Abstract
After advancing by waves for decades, democracy appears to be retreating. Since the year 2000 over two dozen democratic governments have slid toward authoritarianism. Last year the National Endowment for Democracy warned of a "global assault on democracy." This rollback in free government comes from the heights of dictatorships but also from the pits of public opinion, where nationalist insecurity boosts jingoists and autocrats. It extends from hardened dictatorships in the Middle East to suddenly shaky democracies, like Hungary and Poland, in the EU. Fears are trumping ideals, as anxious publics endorse resolute, exclusionary states.
Recent studies overlook this global context when they treat the Arab states as peculiarly dysfunctional. No doubt, the Arab uprisings of 2010-2011 produced fewer stable democratic regimes (one) than Eastern Europe's revolts in 1989 (six). To be sure, initial political openings in Egypt, Libya, and Yemen ended in shocking amounts of militant violence and state repression. Furthermore, intra-state conflicts and inter-state tensions have only risen since 2011. The clash of religious zealots and unrepentant despots makes it highly unlikely that Arab governments will legitimate themselves through popular consent any time soon.
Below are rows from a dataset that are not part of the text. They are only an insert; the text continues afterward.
Calculated properties

With DFT (r2SCAN), we obtain for Cs8Cd7In8ReF48 (Cm, no. 8) a crystal density of 4.97 g/cm³, a decomposition energy (negative if stable) of 55 meV atom⁻¹, a cohesive energy (E_coh) of 3.86 eV per atom and an electronic DOS g(E_F) of 0.05 per eV per atom.
Calculations on YTl2 (Cmmm) with DFT (r2SCAN) yield a bulk modulus of 56 GPa.
Calculations on ordered Mg0.5Zn0.5TiO3 (R3, no. 146) with DFT (r2SCAN) yield a crystal density of 4.56 g/cm³, a decomposition energy (negative if stable) of 4 meV atom⁻¹ and a cohesive energy (E_coh) of 5.90 eV per atom.
Calculations on grumiplucite (Bi2HgS4) with hybrid DFT (HSE06) yield a computed band gap E_g of 1.70 eV. In experiments on it, the band gap is 1.41 eV (powder, diffuse reflectance).
Calculations on CoGe (Pm-3m) with DFT (r2SCAN) yield a crystal density of 8.98 g/cm³, a decomposition energy (negative if stable) of 217 meV atom⁻¹, a cohesive energy (E_coh) of 4.19 eV per atom and an electronic DOS g(E_F) of 0.25 per eV per atom. Measurements on CoGe (Ni3Sn4 type, C2/m) find a density of 8.24 g/cm³ (pycnometric).
Calculations on the (1 1 0) face of LiTl2CuSe4 (I-4, no. 82) with DFT (r2SCAN) yield a specific surface energy of 0.35 J/m².
With HSE06, as a correction to r²SCAN+rVV10, we obtain for the (0 1 0) face of AgCdGaTe3 (Cm, no. 8) an ionisation potential at the HSE06 level of 5.09 eV and a HSE06 electron affinity of 4.25 eV.
Calculations on the (11-20) face of IrB (P-6m2, no. 187) with DFT (r2SCAN) yield a specific surface energy of 2.28 J/m².
With DFT (r2SCAN), we obtain for the (100) surface of Bi2Si2O7 (P21/c) a specific surface energy of 0.62 J/m².
With DFT (r2SCAN), we obtain for Ca2YNbO6 (P2_1/c, no. 14) a bulk modulus of 151 GPa.
With DFT (r2SCAN), we obtain for AgCu2AsS4 (I-42m) an inverse polar-phonon emission rate of hot electrons of 110.7 fs, a hot-electron energy loss rate due to polar optical phonons of 0.224 eV/ps, a hot-electron mass of 0.189 mₑ, a hot-hole mean free time for polar phonon emission of 51.4 fs, a hot-hole −dE/dt from polar LO-phonon emission of 0.484 eV/ps and a hot-hole mass of 0.762 mₑ.
Calculations on the (01-11) surface of Lu2O2S (P-3m1) with r²SCAN+rVV10 yield an E_vac − E_CBM (semilocal DFT) of 2.29 eV and a semilocal ionization energy of 5.74 eV.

The paper delivers an alternative narrative, based on the author's recent four-month research stay in Egypt and an original dataset on recent democratization. At the country-level, evidence shows Egyptians express support for General-cum-president Abdel-Fatah El-Sissi at levels and in ways that cannot be wholly ascribed to state coercion; El-Sissi's highly controversial tenure to date appears to address a broadly felt sense of uncertainty. The experience of Tunisia, the Arab world's strongest standing representative democracy, supports this conclusion. Military authoritarianism did not return in Tunisia, but citizens in the country nonetheless express concerns about the suitability of democracy—and accompanying preferences for a well-functioning government, even if it is non-democratic—that match attitudes in Egypt.
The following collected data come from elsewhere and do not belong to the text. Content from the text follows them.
As measured, Cs (Im-3m) has a bulk modulus of 2.03 GPa (bcc). At the DFT (LDA) level, Cs (Im-3m) shows a bulk modulus of 2 GPa.
According to DFT-PBE, CSTiZn (R3m) has a bulk modulus of 62 GPa.
At the PET-OMat-S (machine-learned potential) level, half-Heusler BiLuPt shows a bulk modulus of 95 GPa.
At the PET-OMAD-S (machine-learned potential) level, ordered InP₀.₆As₀.₄ (Cm) shows a bulk modulus of 60 GPa.
At the DFT-PBEsol level, MgSnN2 (P3m1) shows a bulk modulus of 123 GPa.
In experiments on Fe (Fm-3m), the bulk modulus is 127 GPa (fcc, zero-pressure term of linear pressure fit, synchrotron X-ray diffraction). According to PET-OMat-S (machine-learned potential), γ-Fe (remark: not the ground state) has a bulk modulus of 106 GPa.
At the MACE-MPA-0 (machine-learned potential) level, Cd₆SSe₄Te (P3m1) shows a bulk modulus of 39 GPa.
According to DFT (r2SCAN), SrPbO₃ (strontium lead oxide) (Pm-3m) has a bulk modulus of 128 GPa.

Calculated properties

- Li₂Ag₈Pb₅Mg₅S₂₀ in No. 82: r2SCAN+rVV10 compression modulus 52 GPa
- barium thorium phosphide (BaThP₂) in No. 194: DFT-r2SCAN average volume per atom 29.9 Å³/atom
- thorium osmium antimonide (ThOs₄Sb₁₂) in No. 204: r2SCAN+rVV10 magnetic moment 0.00 μ_B/atom
- NaB4C2N3 in C2/c, neutral N vacancy, N-rich: DFT-r2SCAN formation enthalpy 7.03 eV
- thallium oxide (Tl₂O) in No. 71: DFT-HSE06 theoretical band gap E_g 0.74 eV
- titanium nitride (Ti₄N₃) in No. 214, dilute limit of Cu doping: DFT-r2SCAN dissolution energy of copper 2.76 eV, Cu solution enthalpy at saturation 2.79 eV, lattice volume change per dissolved copper atom -0.3 Å^3, solution enthalpy difference (at saturation minus from the element) 0.02 eV
- Sr₂LaCuNi₂Mo₂O₁₂ in No. 4: r2SCAN+U compression modulus 140 GPa
- NaSn₂I₄Br(001) surface in No. 63: DFT-r2SCAN γ_surf 0.09 J m⁻²
- sodium zirconium oxide (NaZr₂O₂) in No. 166: DFT-r2SCAN average volume per atom 14.8 Å³/atom
- sigma-phase W₂Re₃: DFT-r2SCAN formation energy from the elements 0.03 eV per atom
- Ba-Pt compound BaPt₅ in No. 191: RPBE (remark: on (30−31)) zero-charge potential calculated with the RPBE functional -0.95 V, RPBE electric double-layer capacitance 14.5 μF/cm²
- YAgCdF6 in P-6: DFT-r2SCAN calculated density 6.25 g cm⁻³, decomposition energy (negative if stable) 6 meV atom⁻¹, atomisation energy per atom 4.54 eV per atom
- nickel cobalt telluride (NiCoTe₄) in No. 10: DFT-r2SCAN compression modulus 59 GPa
- TlBO₃ in No. 15: DFT-HSE06 theoretical band gap E_g 2.57 eV
- Nb₂KrF₁₂ in No. 2: r2SCAN+rVV10 magnetic moment 0.00 μ_B/atom
- Ta2SbSe2 in P21/m: r2SCAN+rVV10 shear modulus 56 GPa, modulus of elasticity in tension 139 GPa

Cross-regional evidence helps to explain the mechanisms at work: Electoral democracy remains tenuous among low-to-middle income countries around the world. Both Egypt and Tunisia fall in this "danger zone," where challenging material conditions regularly drag countries back into authoritarianism. In these situations, specific religions and cultures matter less than general sources of livelihood. Democratic "legitimacy" can be eclipsed by non-democratic formulas that immediately provide—or promise to provide—economic and human security, which a political transition may not yield and may actually jeopardize.